More Open Access Journal Shaming

There seems to be a never-ending shaming parade of “peer reviewed” open access journals that exist to extract one-time lump sum payments from desperate authors in exchange for a publishing credit and poorly formatted PDF.

“The conceptual penis as a social construct” in Skeptic Magazine takes it the next level, by also lampooning an entire discipline of academic thought. The article’s approach, summarized by the authors:

We didn’t try to make the paper coherent; instead, we stuffed it full of jargon (like “discursive” and “isomorphism”), nonsense (like arguing that hypermasculine men are both inside and outside of certain discourses at the same time), red-flag phrases (like “pre-post-patriarchal society”), lewd references to slang terms for the penis, insulting phrasing regarding men (including referring to some men who choose not to have children as being “unable to coerce a mate”), and allusions to rape (we stated that “manspreading,” a complaint levied against men for sitting with their legs spread wide, is “akin to raping the empty space around him”). After completing the paper, we read it carefully to ensure it didn’t say anything meaningful, and as neither one of us could determine what it is actually about, we deemed it a success.

This one is a fun ride.

I actually have a case report in an Open Access journal back from my I’m-going-to-be-an-interventional-radiolgoist days (it wasn’t all that good, and my colleague did most of the work, bless him). We submitted but didn’t pay—I think they may have been desperate for articles to publish and just put it up. Case Reports are almost unpublishable now outside of these types of pay-to-publish journals, which creates a bizarre counter-incentive to trying to share interesting one-offs with other physicians and scientists.

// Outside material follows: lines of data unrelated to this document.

Simulation summary

Pt2Co4AlGa5 (I4/mmm) was studied in r2SCAN+rVV10, where its atomic volume equals 12.4 Å3/atom.

PbRbSbBr4Cl2 (C2) was studied in HSE06, where its E_f equals -1.17 eV/atom.

AuB (I4/mmm) was studied in HSE06, where its atomic volume equals 14.3 Å3/atom.

IrYP2 (I-4m2) was studied in PBEsol, where its Debye temperature derived from elastic moduli equals 369.1 K.

ZnMg2S3 (P-3m1) (on the lattice of Mg2ZnSe3) was studied in PBEsol, where its mean nearest-neighbour distance equals 2.682 Å and its ⟨dNN⟩ (S site, 6-fold coordination) equals 2.697 Å.

Within CHGNet 0.3.0 (machine-learned potential), Zn2SeTe (P-4m2) (+1% uniaxial strain along [001]) is found to have an atomic volume of 26.6 Å3/atom.

Within GFN1-xTB (tight binding), AlGa2InAs4 (P3m1) is found to have a softest optical mode frequency at q = 0 (negative if unstable) of 11.00 cm^-1.

In4AlN5 (R3m) was studied in PET-OMAD-S (machine-learned potential) (remark: without LO-TO splitting), where its ω_max(Γ) equals 737 cm^-1.

Within HSE06, Al3Ru2 (I4/mmm) (+2% uniaxial strain along [100]) is found to have an atomic volume of 13.5 Å3/atom.

Al6Cu5Co (C2/m) was studied in PBEsol, where its mean density of states in a window of roughly ±0.4 eV centred on EF equals 0.240 states/eV per atom and its highest zone-center phonon frequency of the computed cell equals 343.9 cm^-1.

Al2V (P6/mmm) was studied in rSCAN, where its atomic volume equals 14.5 Å3/atom.

NiPd7 (Fm-3m) was studied in r2SCAN, where its softest optical mode frequency at q = 0 (negative if unstable) equals 85.81 cm^-1.

PdGeTe (F-43m) was studied in PBEsol, where its E_f equals -0.27 eV/atom.

Within MACE-MPA-0 (machine-learned potential), AlIn3P3Sb (R3m) is found to have a VRH shear modulus G of 23.90 GPa, a polycrystalline Young's modulus (Hill) of 63.41 GPa, an elastic stiffness coefficient c11 of 97.33 GPa, an elastic stiffness coefficient c12 of 42.93 GPa, an elastic stiffness coefficient c13 of 40.33 GPa and an elastic stiffness coefficient c33 of 106.6 GPa.

Nb2MoRu4Ag (P4/mmm) was studied in HSE06, where its atomic volume equals 15.1 Å3/atom.

Within PBEsol, CaIn4BiSb (Cm) is found to have a bulk elastic modulus of 42 GPa.

Within PET-OMAD-S (machine-learned potential), Pb3Ge7 (R3m) (on the lattice of Sn3Ge7) (remark: without LO-TO splitting) is found to have an ω_max(Γ) of 272 cm^-1.

Zn3Al (C2/m) (-2% biaxial strain in the (010) plane) was studied in r2SCAN, where its a equals 8.599 Å, its c-axis length equals 4.619 Å, its mean nearest-neighbour distance equals 2.579 Å and its shortest center-to-vertex distance in the Zn coordination polyhedron equals 2.574 Å.

Within HSE06, SnGe5SiC (Pm) (remark: doubtful: it includes the strain energy of another functional's geometry) is found to have an E_f of 0.28 eV/atom.

Rb4Au2HCl (P2/m) was studied in MS2 (remark: doubtful: it includes the strain energy of another functional's geometry), where its E_f equals -0.57 eV/atom.

Within LDA, CaGeF6 (Fm-3m) (remark: without LO-TO splitting) is found to have an ω_max(Γ) of 697 cm^-1.

Within LDA, Al3NiPtIr (P4mm) is found to have an atomic volume of 12.8 Å3/atom.

Mg2SeTe (P3m1) (at 1.5 GPa) was studied in SCAN, where its atomic volume equals 28.7 Å3/atom.

Within HSE06, KLiTl2O2 (Cm) is found to have an electron band mass of 0.48 m_e.

BiYNa2Te4 (P2/m) (+2% biaxial strain in the (100) plane, other dimensions held) was studied in GW (G0W0 from r2SCAN), where its theoretical bandgap equals 2.02 eV.

Li2KSeCl (I4mm) was studied in HSE06, where its E_f equals -1.58 eV/atom.

Pb4S3Te (C2/m) was studied in evGW0@r2SCAN, where its theoretical bandgap equals 0.88 eV.

VIrO4 (Cmmm) was studied in PBEsol, where its atomic volume equals 10.1 Å3/atom.

InLiTe2 (R-3m) (on the lattice of LiLuTe2) was studied in rSCAN (remark: doubtful: the gap is so narrow that the bands may be crossed or inverted), where its theoretical bandgap equals 0.08 eV. Experiment gives unstrained InLiTe2 (tetragonal, I-42d) a band gap of 1.5 eV (direct).

Within GFN1-xTB (tight binding), Sn2Ge5C (Cmm2) (+0.8% biaxial strain in the (100) plane) is found to have an energy difference ΔE with respect to the unstrained lattice of 1.083 meV per atom and an average of the two in-plane principal stresses (tension taken as positive) of 0.777 GPa.

NbRu2Al (Fm-3m) (+1.5% biaxial strain in the (001) plane, other dimensions held) was studied in r2SCAN, where its theoretical bandgap equals 0.00 eV.

RhIn2 (Fm-3m) was studied in LDA, where its mean density of states in a window of roughly ±0.2 eV centred on EF equals 0.502 states/eV per atom and its avg. Fermi velocity vF equals 8.643 10⁵ m/s.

DFT results

We ran r²SCAN on the (010) orthorhombic AlLa₂Te surface in No. 63 and found that its workfunction is 3.46 eV.

When hexagonal Ga₃IrTi₂ in No. 194 is calculated with r²SCAN, the net magnetization is 0.33 μB per atom.

When rhombohedral PtTe in No. 166 is calculated with vdW-DF-cx, the E_form is -0.31 eV atom⁻¹.

When monoclinic SbSe₃Y in No. 11 is calculated with r2SCAN+rVV10 (remark: no self-trapped carrier was found), the self-trapped hole (STH) binding energy is 0.00 eV.

When ScIr3B2 in P6/mmm is calculated with r²SCAN, the E_form is -0.69 eV atom⁻¹.

When the (10-10) trigonal La₇MoO₄₈Sb₈Ti₈ surface in No. 149 is calculated with r²SCAN (remark: may be polar), the surface energy per unit area is 1.10 J/m2.

When monoclinic C₄O₃Zr₈ in No. 12 is calculated with r²SCAN, the surface energy γ of the lowest-energy face in its most stable termination is 1.55 J/m2 and the work function ϕ of the energetically favoured termination of the easiest-to-form crystal face is 2.94 eV.

When monoclinic Cl₂Hg₂O₂Sr in No. 14 is calculated with an optimally tuned hybrid (PBE-based), the tuned short-range exact-exchange admixture is 19.0 % and the second central moment of the Wannier function used in the tuning procedure is 2.05 Å².

When cubic H₆LaNaOs in No. 216 is calculated with HSE, the calculated band gap is 3.73 eV.

When the (001) orthorhombic FeSi₂Ta surface in No. 71 is calculated with RPBE, the adsorption energy of CO calculated with the RPBE functional is -2.183 eV.

When monoclinic MnRh₂Se₄ in No. 12 is calculated with r2SCAN+rVV10, the calculated smallest direct band-gap energy Eg,dir is 0.28 eV.

We ran HSE06 with spin-orbit coupling where it matters, at 300 K on TlAgO2 in R-3m and found that its m*_DOS,e (HSE06) is 0.24 m0.

When orthorhombic AuRb₂Sb in No. 63 is calculated with G0W0 with spin-orbit coupling, the calculated band gap is 2.01 eV.

We ran r²SCAN on MnPd3Cu4 in Pmm2 and found that its ρ is 9.86 g/cc, its decomposition energy ΔEd (compound minus competing phases) is 36 meV/atom, its cohesive energy Ec is 4.09 eV atom⁻¹ and its Fermi-level density of states is 0.36 per eV per atom.

When the (310) orthorhombic In₃MgPd₂ surface in No. 63 is calculated with r²SCAN, the workfunction is 3.93 eV.

We ran r2SCAN+rVV10 on orthorhombic Ho₂Se₂Te in No. 71 (remark: 4f moments left out) and found that its net magnetization is 0.00 μB per atom.

We ran GGA-PBEsol on monoclinic SbSe₁₅Zn₁₆ in No. 8 and found that its E_form is -0.59 eV atom⁻¹.

When the (112) surface of Mn3Ga2Al2 in C2/m is calculated with r²SCAN (remark: on (112), nearest to Al), the DFT-r2SCAN reaction barrier for H₂O dissociation from the adsorbed molecular precursor is 0.80 eV, the r2SCAN E_act for surface dissociation of H₂O (gas-phase initial state) is 0.42 eV and the ETS for H₂O dissociation in r2SCAN is 0.42 eV.

When the (101) orthorhombic Au₂Cs₃ surface in No. 62 is calculated with r²SCAN, the workfunction is 1.81 eV.

When triclinic Bi₈In₃Nb₄O₂₈W in No. 1 is calculated with r²SCAN, the E_form is -1.94 eV atom⁻¹.

When the (101) orthorhombic NbSn surface in No. 62 is calculated with r²SCAN (remark: on (101), O next to Nb and Sn, H to Nb), the dissociative chemisorption energy of H₂O with fragments on neighbouring sites at the r²SCAN level is -1.81 eV.

When AsSe in Pbcn is calculated with r2SCAN+D4, the shear modulus is 13 GPa and the Young's modulus of elasticity is 33 GPa. Measurements on AsSe (amorphous) find a Young's modulus of 12.96 GPa.

When cubic CdS₄Sc₂ in No. 227 is calculated with HSE, the calculated smallest direct band-gap energy Eg,dir is 1.96 eV and the calculated band gap including spin-orbit coupling is 1.93 eV. In the lab, it shows a band gap of 2.3 eV (spinel).

We ran r²SCAN on rhombohedral Al₈C₇Ti in No. 166 and found that its E_form is -0.28 eV atom⁻¹.

We ran r2SCAN, with faces that a learned potential relaxed and DFT didn't on La-327-2222 in No. 63 and found that its 5 nm particle formation energy from slabs optimized with a machine learning potential rather than DFT is -2.636 eV atom⁻¹.

When Sc₂Se₄Zn spinel is calculated with evGW0, the calculated band gap is 1.74 eV. In the lab, Sc2Se4Zn (Fd-3m) shows a band gap of 1.33 eV (powder, band-to-band photoluminescence peak).

When orthorhombic GeNiPt₂ in No. 69 is calculated with r²SCAN, the bulk modulus B is 214 GPa.

When the (2-30) triclinic Hf₁₁N₁₂ surface in No. 2 is calculated with GGA-PBEsol, the surface energy per unit area is 1.67 J/m2.

When monoclinic Ge₂NiZr₂ in No. 12 is calculated with DFT-LDA, the shear modulus is 87 GPa and the Young's modulus of elasticity is 222 GPa.

When Hf2NbTe2 in I4/mmm is calculated with r2SCAN+rVV10, the net magnetization is 0.00 μB per atom.

We ran r²SCAN on the (10-11) trigonal Bi₂CaMg₂ surface in No. 164 and found that its surface energy per unit area is 0.41 J/m2.

When hexagonal Co₅Gd in No. 191 is calculated with r²SCAN, the ρ is 9.02 g/cc, the decomposition energy ΔEd (compound minus competing phases) is 7 meV/atom, the cohesive energy Ec is 4.67 eV atom⁻¹ and the Fermi-level density of states is 1.20 per eV per atom. When it is measured, the density is 8.828 g/cm³ (CaCu5 type, X-ray density).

I wish—in addition to a robust mechanism for consistently sharing negative results—that there was a better mechanism for sharing research outside of peer review, which is expensive, inefficient, and, in many cases, broken.

Academic publishing is stuck in the pre-digital era. All we’ve done is move physically printed journals online behind paywalls. Comments, updates, additions? Sorry, no. Journals are static, even though science is not. It’s ripe for a big investment by a billionaire to change the status quo. Gates, Zuckerberg—you guys listening?